Keep in mind that this is a shame-free zone. Before you judge any of the following comments, think about all the things you have yet to learn and discover in your own life. After all, the nature of a blind spot is that you can’t see it.
Reindeer are more than mythical creatures
Lifehacker reader EdnasEdibles revealed that they were in their 30s when they learned reindeer were real animals: “I thought they were made-up for Christmas stories. The Unicorns of the North Pole. No idea they were real.” Not only do they exist, but you can find them in North America, where they’re more commonly known as caribou. Unfortunately, they cannot fly. At least, we don’t have any proof that reindeer can fly.
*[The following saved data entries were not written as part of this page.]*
Calculated properties

| Compound | Symmetry | Case | Theory | Remark | Result |
|---|---|---|---|---|---|
| tetragonal (P42/nmc) ZrO2 with Ag on 6.25% of the cation sites and compensating vacancies on 4.69% of the O sites | - | stress-free, one quasi-random Zr30Ag2O61 cell | r2SCAN+rVV10 | - | mean Bader charge of Ag 0.66 e; mean Bader charge of Zr 2.69 e; mean Bader charge of O -1.34 e |
| amorphous oxide with a metal composition of In:Ga:Zn = 2:1:1 | - | Zn atom (bonded to 4 O; 3.86 Å from the defect) at an O vacancy holding one H (charge +1; as H on metal; the missing O was bonded to 1 Ga and 2 Zn; nearest metals Ga at 1.9 Å, Zn at 2.0 Å, Zn at 2.8 Å, Zn at 3.0 Å and Zn at 3.3 Å) | r²SCAN | not checked against measurements; a learned potential made the glass; without the cell's charged background, about 0.2 eV higher per unit of positive charge; with the core hole its sign may differ | initial-state Zn 1s binding-energy shift (relative to its element's mean in the defect-free film) 0.06 eV; initial-state Zn 1s binding-energy shift (relative to the same atom without the defect) -0.10 eV |
| unimolecular gas-phase decomposition of LaBr₂(NH₂) to LaBr₂ + NH₂ | - | - | CCSD(T)//ωB97X-D3(BJ) | not checked against measurements | bond dissociation energy at 0 K 4.27 eV |
| antipolar orthorhombic Pbca HfO₂ | - | epitaxially strained to the (001) plane of the polar phase at +2% biaxial strain, in its own lowest-energy orientation | r2SCAN+rVV10 | not checked against measurements | shortest edge of the pseudocubic cell 4.916 Å; middle edge of the pseudocubic cell 5.119 Å; longest edge of the pseudocubic cell 5.336 Å |
| zb-GaN:Zn,Mo with Zn on 12.5% and Mo on 4.17% of cation sites | - | fully relaxed, single Ga₄₀Zn₆Mo₂N₄₈ SQS | HSE06 on r2SCAN+rVV10 geometries | not checked against measurements | highest filled level relative to the wurtzite phase's (aligned at the anions) 0.02 eV; lowest empty level relative to the wurtzite phase's (aligned at the anions) -0.11 eV |
| amorphous gallium-zinc oxide (2:1 Ga:Zn) | - | O atom (bonded to 3 Ga; 3.19 Å from the defect) at interstitial H (charge -1; as a hydroxyl; nearest metals Ga at 2.5 Å, Ga at 2.5 Å, Zn at 2.9 Å, Ga at 3.0 Å and Ga at 3.2 Å) | LAK on r2SCAN geometries | such values missed their lab check; a learned potential made the glass; metals trap two of the electrons, and in HSE06 such forms are almost never as stable as charge +1; includes a lasting rearrangement of the glass | quadrupole coupling C_Q of ¹⁷O 4.94 MHz |
| cross-layer V_Se–V_Se divacancy in free-standing monolayer 1T-HfSe₂ | - | - | dielectric-dependent range-separated hybrid r2SCAN | a further charge may be stable | most stable charge with Fermi level in mid gap 2 e; highest stable charge 2 e; lowest stable charge 0.00 e |
| monoclinic β-Ga₂O₃ (C2/m) with 1.67% of the O atoms replaced by H (9.5×10²⁰ cm⁻³) | - | periodically repeated neutral dopants, site with 3 Ga neighbors (1 tetrahedrally coordinated), r2SCAN lattice constants of the pristine host, site symmetry m, no SOC | TASK on r2SCAN geometries | not checked against measurements; another form is close in energy, and other methods may prefer it | dopant scattering potential for electrons (rms matrix element times cell volume, between states 0.67 Å⁻¹ apart and 1.19 eV from the band edge) 93 eV Å³ |
| 2×1-reconstructed Si(100) with both atoms of each dimer terminated by one H apiece | - | reaction BuPO3H2 → O2P(OH)Bu* + H* (by O-H scission, opening one of the surface's Si-Si bonds; BuPO3H2 = butylphosphonic acid), 1.18 nm² supercell | r2SCAN+rVV10 | not checked against measurements | reaction energy (from the separated reactants to the adsorbed products) -1.12 eV |
| α-AlF₃(011̄2) with one extra AlF₃ formula unit | - | ligand transfer F* + BCl3 → Cl* + BFCl2, which hands Cl to the added Al atom (originally bonded to 5 F; already with 2 Cl in place of as many F), 1.92 nm² surface cell | ωB97M-V//r2SCAN+rVV10 | not checked against measurements | adsorption energy before reaction (negative if bound) -1.11 eV |
| elementary step SiHOC(CH₃)(CHC(CH₃)(O))(ads) → acac(ads) + SiH(ads) on the Co(0001) surface | - | acac: acetylacetonate | r2SCAN+rVV10//rev-vdW-DF2 | the same calculation in rev-vdW-DF2 missed its lab check | activation barrier from the adsorbed reactant 0.93 eV |
| amorphous In-Ga-Zn oxide (In:Ga:Zn = 5:1:3) | - | nearest metal to an H on metal at an O vacancy holding one H (charge +1) | r2SCAN ΔSCF | not checked against measurements; a learned potential made the glass | scatter (1σ) of the core-level Ga 2p binding-energy shift (over 4 sites where that is Ga) 0.25 eV |
| beta-Si₃N₄ | - | phosphorus-for-silicon substitution, spin magnetic moments of 1 and 0 μB in charge states 0 and -1, respectively, metastable in charge state 0 | DD-r2SCAN | one charge is never the lowest (negative U); it has rearranged away from the named sites; such values missed their lab check | relaxation energy (charge 0, from the geometry of charge -1) 2.33 eV; relaxation energy (charge -1, from the geometry of charge 0) 2.77 eV |
| reaction TiBr4(g) + Si2Cl6(g) + 5 H2(g) → TiSi2(s) + 4 HBr(g) + 6 HCl(g) | - | - | ωB97M-V with measured sublimation enthalpies and rev-vdW-DF2's formation energy of the solid | this method missed its lab check | reaction enthalpy at 298 K 6.29 eV |
| copper-containing Σ = 13 (510)[001] symmetrical tilt boundary in body-centred cubic Mo | - | solute coverage 1.32 atoms/nm² | RPBE | the same calculation in r2SCAN missed its lab check | segregation energy from its most stable site in bulk Mo (negative if bound) (most stable site) -0.78 eV |
| InGaZnO₄ | P2/m | iron-for-gallium substitution, Ga and Zn ordered in rows, charge 0, spin 5/2, about Cs symmetry, nucleus: Fe with 5 O at 1.89 to 2.17 Å, part of the defect and with the most spin | HSE06 | transition-metal guests' couplings missed their lab check; the orbital term is left out, and may be large | principal ⁵⁷Fe hyperfine value (smallest in size) -19.5 MHz; principal ⁵⁷Fe hyperfine value (middle in size) -19.7 MHz; principal ⁵⁷Fe hyperfine value (largest in size) -19.9 MHz; core-polarization part of the isotropic ⁵⁷Fe hyperfine coupling -29.1 MHz |
| gaseous RhF | - | name: rhodium monofluoride | B2GP-PLYP-D3(BJ)//ωB97X-D3(BJ) | not checked against measurements | vertical ionization energy 9.28 eV; adiabatic ionization energy 9.16 eV; vertical electron affinity 1.15 eV |
| Cu(111) (clean surface) | - | bis(ethylcyclopentadienyl)ruthenium adsorbed on a full inhibitor layer of ethanol (bound by EtOH → C2H5O* + ½ H2; 4.7 per nm²), 1.48 nm² supercell | transition-state theory on r2SCAN+rVV10 | not checked against measurements; with estimated vibrations | log10 of the rate constant of molecular desorption in s⁻¹ (150 °C) 12.7 |
| gas-phase dissociative ionization e⁻ + SnH2(OMe2) → SnH2 + Me2O⁺ + 2 e⁻ | - | - | PBE0-D3(BJ)//ωB97X-D3(BJ) | not checked against measurements | thermochemical threshold energy at 0 K 10.21 eV |
| gas-phase Nb(CH₃)₃Cl₂···AlH₃ adduct formed prior to ligand exchange to NbH(CH₃)₃Cl and AlH₂Cl | - | in the singlet electronic state | PW6B95-D3(BJ)//ωB97X-D3(BJ) | not checked against measurements | enthalpy at 298 K relative to the separated reactants -75.5 kJ/mol |
| amorphous indium-gallium oxide (1:1 In:Ga) | - | O atom (bonded to 2 In and 2 Ga at 1.91 to 2.31 Å), defect-free quenched configuration #2 | LAK on r2SCAN geometries | such values missed their lab check; a learned potential made the glass; the sign means little, as η is near 1 | quadrupole coupling C_Q of ¹⁷O -2.44 MHz |
| gas-phase dissociation Mo(CO)5(PMe3)⁺ → Mo(CO)4(PMe3)⁺ + CO | - | - | ωB97M-V//ωB97X-D3(BJ) | not checked against measurements; far from the other functionals | dissociation energy at 0 K 1.47 eV |
| cubic Y2O3 | Ia-3 | Si on Y's site, in its lowest form at each charge | r²SCAN | not checked against measurements | transition level above valence band (+1/-1) 3.92 eV; pressure coefficient of the transition level's height above the valence band (+1/-1) 37 meV/GPa; pressure coefficient of the transition level's depth below the conduction band (+1/-1) -9 meV/GPa |
| amorphous indium-gallium oxide (3:1 In:Ga) | - | O atom (neighbours Ga at 1.84 Å (which has 4 O), In at 2.10 Å (6 O), In at 2.17 Å (6 O); 2.51 Å from the defect) at an O vacancy (charge 0; the missing O was bonded to 1 In and 2 Ga; nearest metals Ga at 1.5 Å, In at 1.9 Å, Ga at 2.4 Å, Ga at 2.7 Å and Ga at 3.5 Å), broadened by 1 eV, energy scale aligned to the experimental peak of ZnO | LAK with a full core hole on r2SCAN geometries | such values missed their lab check; a learned potential made the glass | peak energy of the O K-edge absorption (5th of 5 peaks) 546.9 eV |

Other users chimed in on the reindeer chatter, like Hyperdulia, who commented that they were also in their 30s when, in addition to discovering that reindeers are more than just myths, they learned that flamingos really are pink (and not just painted that way as lawn decorations).
How to actually listen to people
Who hasn’t been frustrated by someone who always tries to find a solution instead of simply being there for you? Or what about when you find yourself struggling to support a friend when you think they’re in the wrong?
One reader shares the importance of directly asking someone what they need from you: “I didn’t figure this out until my 30s and it’s something I think everyone, especially men, should learn. When someone is voicing a problem or concern, ask them what they want from you. Do they want help fixing it? Do they want to know if they are justified in their stance? Do they just need a sympathetic ear? And if you aren’t in a place where you can give them what they want, it’s ok to say so. That comes in handy for the people who just want to use you to vent about the same issues constantly and don’t want to do anything to change it.” — Mehphisto
We have leap years for a reason
As many of us grow up, we lose our childlike curiosity. We forget to question the world around us. We simply accept the fact that every four years, we tack on an extra day of the month that’s already a few days shorter than the other months for some reason. I’m sure Lifehacker reader Khukhullatus is not alone when they comment that they were well into adulthood before understanding that leap day has logical reasoning behind it, and, “isn’t just a weird thing we all decided to do.”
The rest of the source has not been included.